§ YOUR OBJECTIVE:
Give back the whole listing exactly, line by line.

§ RAW DATA:

● ● ● ● ●

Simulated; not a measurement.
{"formula": "Rh2Sn", "space_group": "Pnma", "property": "surface energy and work function", "of": {"face": "(0 0 1)", "termination": "Rh, with Sn at 0.26 Å beneath it as cut"}, "method": {"name": "r²SCAN on a slab", "program": "dft", "known_error": "In our r²SCAN tests on four faces of Fe and Ni, work functions were 0.25 to 1.0 eV too low, and Fe's mean surface energy matched measurement; other magnets' are untested."}, "notes": ["The slab was started in the crystal's magnetic order, and no other was tried at the face.", "The surface stress is rough: in our test on one face of a metal, it went from 0.8 to 1.9 N/m with the mesh and the thickness.", "The cut breaks 25.6 Rh–Rh (2.85 to 3.16 Å) and 25.6 Rh–Sn (2.64 to 2.74 Å) bonds per nm², for the two new faces together.", "The slab is bare and stoichiometric. A learned potential (PET-OMat) chose its cut and starting positions, from which r²SCAN relaxed it. A reconstruction may have been missed, and no other thickness was tried.", "The values leave out spin–orbit coupling."], "caution": "The crystal's structure or ground state is in some doubt; see the notes after the results.", "values": {"surface_energy_J_per_m2": 1.64, "work_function_eV": 4.58, "tensile_surface_stress_averaged_over_directions_N_per_m": 4.0, "outer_atoms_move_out_from_slab_middle_A": {"Rh": -0.18}}, "structure": {"cell": {"a": 5.544, "b": 4.235, "c": 8.039}, "sites": [["Rh", "4c", 0.0463, 0.25, 0.2245], ["Rh", "4c", 0.1688, 0.25, 0.5694], ["Sn", "4c", 0.1907, 0.25, 0.8988]], "relaxed_in": "r²SCAN", "starting_structure": "a measured one from the Crystallography Open Database", "slab": {"atoms": 24, "thickness_A": 16.1, "surface_cell": {"a": 4.24, "b": 5.54, "gamma": 90.0}}}, "ground_state": {"method": "r²SCAN", "program": "dft", "energy_above_hull_meV_per_atom": 0, "magnetic_order": "ferromagnetic", "kind_of_order_is_decided_in_this_method": false}, "notes_on_the_results": {"notes": ["The remaining notes are on the crystal's structure and ground state.", "The magnetic order is undecided, since the lowest states are too close to rank with confidence. DFT often gives a metal weak moments that the real one lacks, so this one's may not be real."]}, "run_times": {"this_property": ["The learned potential PET-OMat, first guess at the structure, which DFT may not use (12 atoms): 9 s on 4 vCPUs (Intel Xeon).", "The learned potential PET-OMat, screening and relaxations of candidate slabs, 3 runs (at most 96 atoms): from 30 s (1 face) to 2.2 min (15 faces) on 16 vCPUs (Intel Xeon), summing to 3.4 min.", "r²SCAN relaxation in a fixed cell, 6 runs (spin-polarised, cell with vacuum): from 4.4 min (24 atoms, 63 k-points, 5 steps) to 43 min (60 atoms, 20 k-points, 5 steps) on 16 vCPUs, summing to 1.8 h.", "r²SCAN single point, 9 runs: from 26 s (12 atoms, 1,092 k-points) to 4.2 min (24 atoms, 130 k-points, spin-polarised, cell with vacuum) on 16 vCPUs, summing to 19 min.", "Together these used 34 vCPU-hours.", "These runs were for 4 cuts of its faces together."]}}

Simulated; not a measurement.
{"formula": "Ca2Pd6Bi", "space_group": "C2/m", "property": "electric field gradients and quadrupole couplings", "method": {"name": "r²SCAN", "program": "our DFT code", "known_error": "In our tests on 74 crystals, 83 quadrupole couplings of various elements lay typically 10% from the measured ones, and within 25% four times in five, though small ones can be far off."}, "notes": ["The gradients are for atoms at rest. Vzz is the tensor's principal value of largest size. A coupling is the size of eQVzz/h, for the isotope's tabulated quadrupole moment Q (Stone, IAEA, INDC(NDS)-0833, 2021, and for Bi arXiv:2503.19488). A site's number counts its element's sites in the structure's order. The gradients are calculated with harder PAW data than usual, which can change the gradients at elements other than Bi by about a tenth.", "Spin–orbit coupling is left out, which can move the gradients at and beside Bi. In our tests it moved some heavy elements' by next to nothing, and Bi's in Bi₂Se₃ by over half."], "caution": "Some of these results are doubtful; see the notes after them.", "structure": {"cell": {"a": 9.91, "b": 5.701, "c": 6.461, "beta": 103.87}, "sites": [["Ca", "4i", 0.3602, 0, 0.1744], ["Pd", "4i", 0.1191, 0, 0.6738], ["Pd", "8j", 0.1406, 0.2628, 0.3269], ["Bi", "2a", 0, 0, 0]], "relaxed_in": "r²SCAN", "starting_structure": "a calculated one from the Alexandria database"}, "values": {"sites": {"Ca": {"Vzz_1e21_V_per_m2": 1.13, "asymmetry": 0.1, "isotope": "43Ca", "quadrupole_coupling_size_MHz": 1.12, "highest_NQR_line_MHz": 0.239}, "Pd1": {"Vzz_1e21_V_per_m2": -5.57, "asymmetry": 0.61, "isotope": "105Pd", "quadrupole_coupling_size_MHz": 89.0, "highest_NQR_line_MHz": 25.1}, "Pd2": {"Vzz_1e21_V_per_m2": -7.57, "asymmetry": 0.53, "isotope": "105Pd", "quadrupole_coupling_size_MHz": 121, "highest_NQR_line_MHz": 34.5}, "Bi": {"Vzz_1e21_V_per_m2": -27.1, "asymmetry": 0.42, "Vzz_axis": "at 19° to its shortest bond (to Pd)", "isotope": "209Bi", "quadrupole_coupling_size_MHz": 277, "highest_NQR_line_MHz": 45.5}}}, "ground_state": {"method": "r²SCAN", "program": "our DFT code", "energy_above_hull_meV_per_atom": 46, "magnetic_order": "none"}, "notes_on_the_results": {"notes": ["By Löwdin's projections, Bi's p orbital along the axis of Vzz holds 1.15 electrons, and the two across it 1.10 each on average. These counts move charge from anions to cations, so they compare only between sites with like neighbours, and to about 0.03 electron. In our tests an imbalance of under 0.2 electron followed the gradient poorly.", "The gradient at Pd1 and Pd2 is what is left of large parts that cancel. In our repeats of gradients over 0.3 × 10²¹ V/m² that passed our other checks, our DFT code's and VASP's sizes differed by over a quarter at 3 of 36 sites of Pd and 12 of 55 of Pt.", "At Ca, Pd1 and Pd2, a coarser mesh of k-points may change the gradient by up to a quarter, or by 0.04 × 10²¹ V/m² where it is small."]}, "run_times": {"this_property": ["Our DFT code, r²SCAN single point with electric field gradients, 2 runs (9 atoms, 800 eV cutoff): 55 s (1,080 k-points) and 1.8 min (2,475 k-points) on 16 vCPUs (AMD EPYC).", "Our DFT code, r²SCAN single point (9 atoms, 480 k-points): 19 s on 16 vCPUs (AMD EPYC).", "Together these used 48 vCPU-minutes."]}}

● ● ● ● ●

§ RESPONSE:
Simulated; not a measurement.
{"formula": "Rh2Sn", "space_group": "Pnma", "property": "surface energy and work function", "of": {"face": "(0 0 1)", "termination": "Rh, with Sn at 0.26 Å beneath it as cut"}, "method": {"name": "r²SCAN on a slab", "program": "dft", "known_error": "In our r²SCAN tests on four faces of Fe and Ni, work functions were 0.25 to 1.0 eV too low, and Fe's mean surface energy matched measurement; other magnets' are untested."}, "notes": ["The slab was started in the crystal's magnetic order, and no other was tried at the face.", "The surface stress is rough: in our test on one face of a metal, it went from 0.8 to 1.9 N/m with the mesh and the thickness.", "The cut breaks 25.6 Rh–Rh (2.85 to 3.16 Å) and 25.6 Rh–Sn (2.64 to 2.74 Å) bonds per nm², for the two new faces together.", "The slab is bare and stoichiometric. A learned potential (PET-OMat) chose its cut and starting positions, from which r²SCAN relaxed it. A reconstruction may have been missed, and no other thickness was tried.", "The values leave out spin–orbit coupling."], "caution": "The crystal's structure or ground state is in some doubt; see the notes after the results.", "values": {"surface_energy_J_per_m2": 1.64, "work_function_eV": 4.58, "tensile_surface_stress_averaged_over_directions_N_per_m": 4.0, "outer_atoms_move_out_from_slab_middle_A": {"Rh": -0.18}}, "structure": {"cell": {"a": 5.544, "b": 4.235, "c": 8.039}, "sites": [["Rh", "4c", 0.0463, 0.25, 0.2245], ["Rh", "4c", 0.1688, 0.25, 0.5694], ["Sn", "4c", 0.1907, 0.25, 0.8988]], "relaxed_in": "r²SCAN", "starting_structure": "a measured one from the Crystallography Open Database", "slab": {"atoms": 24, "thickness_A": 16.1, "surface_cell": {"a": 4.24, "b": 5.54, "gamma": 90.0}}}, "ground_state": {"method": "r²SCAN", "program": "dft", "energy_above_hull_meV_per_atom": 0, "magnetic_order": "ferromagnetic", "kind_of_order_is_decided_in_this_method": false}, "notes_on_the_results": {"notes": ["The remaining notes are on the crystal's structure and ground state.", "The magnetic order is undecided, since the lowest states are too close to rank with confidence. DFT often gives a metal weak moments that the real one lacks, so this one's may not be real."]}, "run_times": {"this_property": ["The learned potential PET-OMat, first guess at the structure, which DFT may not use (12 atoms): 9 s on 4 vCPUs (Intel Xeon).", "The learned potential PET-OMat, screening and relaxations of candidate slabs, 3 runs (at most 96 atoms): from 30 s (1 face) to 2.2 min (15 faces) on 16 vCPUs (Intel Xeon), summing to 3.4 min.", "r²SCAN relaxation in a fixed cell, 6 runs (spin-polarised, cell with vacuum): from 4.4 min (24 atoms, 63 k-points, 5 steps) to 43 min (60 atoms, 20 k-points, 5 steps) on 16 vCPUs, summing to 1.8 h.", "r²SCAN single point, 9 runs: from 26 s (12 atoms, 1,092 k-points) to 4.2 min (24 atoms, 130 k-points, spin-polarised, cell with vacuum) on 16 vCPUs, summing to 19 min.", "Together these used 34 vCPU-hours.", "These runs were for 4 cuts of its faces together."]}}

Simulated; not a measurement.
{"formula": "Ca2Pd6Bi", "space_group": "C2/m", "property": "electric field gradients and quadrupole couplings", "method": {"name": "r²SCAN", "program": "our DFT code", "known_error": "In our tests on 74 crystals, 83 quadrupole couplings of various elements lay typically 10% from the measured ones, and within 25% four times in five, though small ones can be far off."}, "notes": ["The gradients are for atoms at rest. Vzz is the tensor's principal value of largest size. A coupling is the size of eQVzz/h, for the isotope's tabulated quadrupole moment Q (Stone, IAEA, INDC(NDS)-0833, 2021, and for Bi arXiv:2503.19488). A site's number counts its element's sites in the structure's order. The gradients are calculated with harder PAW data than usual, which can change the gradients at elements other than Bi by about a tenth.", "Spin–orbit coupling is left out, which can move the gradients at and beside Bi. In our tests it moved some heavy elements' by next to nothing, and Bi's in Bi₂Se₃ by over half."], "caution": "Some of these results are doubtful; see the notes after them.", "structure": {"cell": {"a": 9.91, "b": 5.701, "c": 6.461, "beta": 103.87}, "sites": [["Ca", "4i", 0.3602, 0, 0.1744], ["Pd", "4i", 0.1191, 0, 0.6738], ["Pd", "8j", 0.1406, 0.2628, 0.3269], ["Bi", "2a", 0, 0, 0]], "relaxed_in": "r²SCAN", "starting_structure": "a calculated one from the Alexandria database"}, "values": {"sites": {"Ca": {"Vzz_1e21_V_per_m2": 1.13, "asymmetry": 0.1, "isotope": "43Ca", "quadrupole_coupling_size_MHz": 1.12, "highest_NQR_line_MHz": 0.239}, "Pd1": {"Vzz_1e21_V_per_m2": -5.57, "asymmetry": 0.61, "isotope": "105Pd", "quadrupole_coupling_size_MHz": 89.0, "highest_NQR_line_MHz": 25.1}, "Pd2": {"Vzz_1e21_V_per_m2": -7.57, "asymmetry": 0.53, "isotope": "105Pd", "quadrupole_coupling_size_MHz": 121, "highest_NQR_line_MHz": 34.5}, "Bi": {"Vzz_1e21_V_per_m2": -27.1, "asymmetry": 0.42, "Vzz_axis": "at 19° to its shortest bond (to Pd)", "isotope": "209Bi", "quadrupole_coupling_size_MHz": 277, "highest_NQR_line_MHz": 45.5}}}, "ground_state": {"method": "r²SCAN", "program": "our DFT code", "energy_above_hull_meV_per_atom": 46, "magnetic_order": "none"}, "notes_on_the_results": {"notes": ["By Löwdin's projections, Bi's p orbital along the axis of Vzz holds 1.15 electrons, and the two across it 1.10 each on average. These counts move charge from anions to cations, so they compare only between sites with like neighbours, and to about 0.03 electron. In our tests an imbalance of under 0.2 electron followed the gradient poorly.", "The gradient at Pd1 and Pd2 is what is left of large parts that cancel. In our repeats of gradients over 0.3 × 10²¹ V/m² that passed our other checks, our DFT code's and VASP's sizes differed by over a quarter at 3 of 36 sites of Pd and 12 of 55 of Pt.", "At Ca, Pd1 and Pd2, a coarser mesh of k-points may change the gradient by up to a quarter, or by 0.04 × 10²¹ V/m² where it is small."]}, "run_times": {"this_property": ["Our DFT code, r²SCAN single point with electric field gradients, 2 runs (9 atoms, 800 eV cutoff): 55 s (1,080 k-points) and 1.8 min (2,475 k-points) on 16 vCPUs (AMD EPYC).", "Our DFT code, r²SCAN single point (9 atoms, 480 k-points): 19 s on 16 vCPUs (AMD EPYC).", "Together these used 48 vCPU-minutes."]}}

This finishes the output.